A FORMER journalist who resigned from her job four years ago to start writing from home has had her second book published.

Diana Appleyard, 38, who was born in Burnley, has based her novel A Class Apart on her own experiences.

It tells the story of the relationship between Lucy, a middle-class home counties girl, and Rob, a working-class lad from Lancashire.

Diana said she has experienced snobbery from other people because of her marriage to her Scottish husband Ross, 39, who has a working-class background.

She explained that the essence of the book is based on the ideal that we live in a classless society, but at the same time we also make judgements based on snob values.

She said: "The book is very much based on the fact that we all pretend that class doesn't exist when it does, although it is far more subtle than it used to be.

"It's about how we show what class we think we are by the house we live in and the clothes we buy." Diana began her journalism career at the Accrington Observer, where she worked for three years. She moved to the Manchester Metro News, before joining Greater Manchester Radio as a reporter/producer for three years. She then worked at Radio West Midlands in Birmingham, as an education correspondent.

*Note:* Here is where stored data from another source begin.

HgSrO₂ [R3̄m]
functional: r2SCAN
mean atomic volume: 20.4 Å^3/atom
lab value: HgSrO2 (P3221): volume 20.14 Å³/atom (diffraction)

Bi₂BaO₄ [C2/m]
functional: MACE-MPA-0+D3(BJ) (machine-learned potential)
mean atomic volume: 19.6 Å^3/atom

Al₄OsNiB₄ [P4/m]
functional: r2SCAN
mean atomic volume: 10.1 Å^3/atom

(100) Co₂Rh surface [P4/nmm], 10.3 Å thin film
functional: LDA
net magnetization: 1.14 μB per atom

HgTe [F-43m], Mn substituting for Hg, 1 in 16
functional: LDA
remark: doubtful: it includes the strain energy of another functional's geometry
ΔE_sub: 0.51 eV

(100) CuScB surface [Cmcm], 5.1 Å thin film
functional: LDA
remark: doubtful: it includes the strain energy of another functional's geometry
surface energy σ: 2.51 J/m2

(112̄0) AlGa₂InO₆ surface [R3̄], 10.3 Å thin film
functional: HSE06
E_vac − E_VBM: 8.36 eV

KLiBr2 [Cmcm], (010) surface, 14.5 Å film
functional: PBEsol
surface energy σ: 0.23 J/m2

Al₄PdPt₃Sr₂ [P4̄m2], neutral missing aluminum atom (VAl) (site 1 of 3), supercell size: 30 atoms
functional: LDA
electronic density of states near the Fermi level (within about 0.4 eV): 0.469 states/eV per atom

(010) FeMnGe surface [Pmmn], 3.8 Å thin film
functional: mBEEF
remark: doubtful
electronic density of states near the Fermi level (within about 0.2 eV): 0.720 states/eV per atom
spin polarisation in the vicinity of the Fermi level: -37.77 %

SnGe₁₃ [P1], neutral tin self-interstitial (Snᵢ), supercell size: 28 atoms
functional: HSE06
remark: doubtful: a label or description may not fit the structure that was computed
electronic density of states near the Fermi level (within about 0.4 eV): 0.102 states/eV per atom

MgSnZn2O4 [Cm], (010) surface, 5.0 Å film
functional: HSE06
E_vac − E_CBM: 2.18 eV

Diana is a former pupil of Sunnybank School, Burnley and Queen Elizabeth's Grammar School Blackburn, and graduated from Bristol University with an English degree. She is already working on her third book, about divorce.

The couple have two daughters, Beth, 12, and Charlotte, six. They live in Bicester in Oxfordshire, but Diana still has family in Lancashire. Her mum Pam Moulds lives in Read and her sister lives in Barrowford.

A Class Apart, published in paperback by Black Swan, is available from bookshops, at £6.99.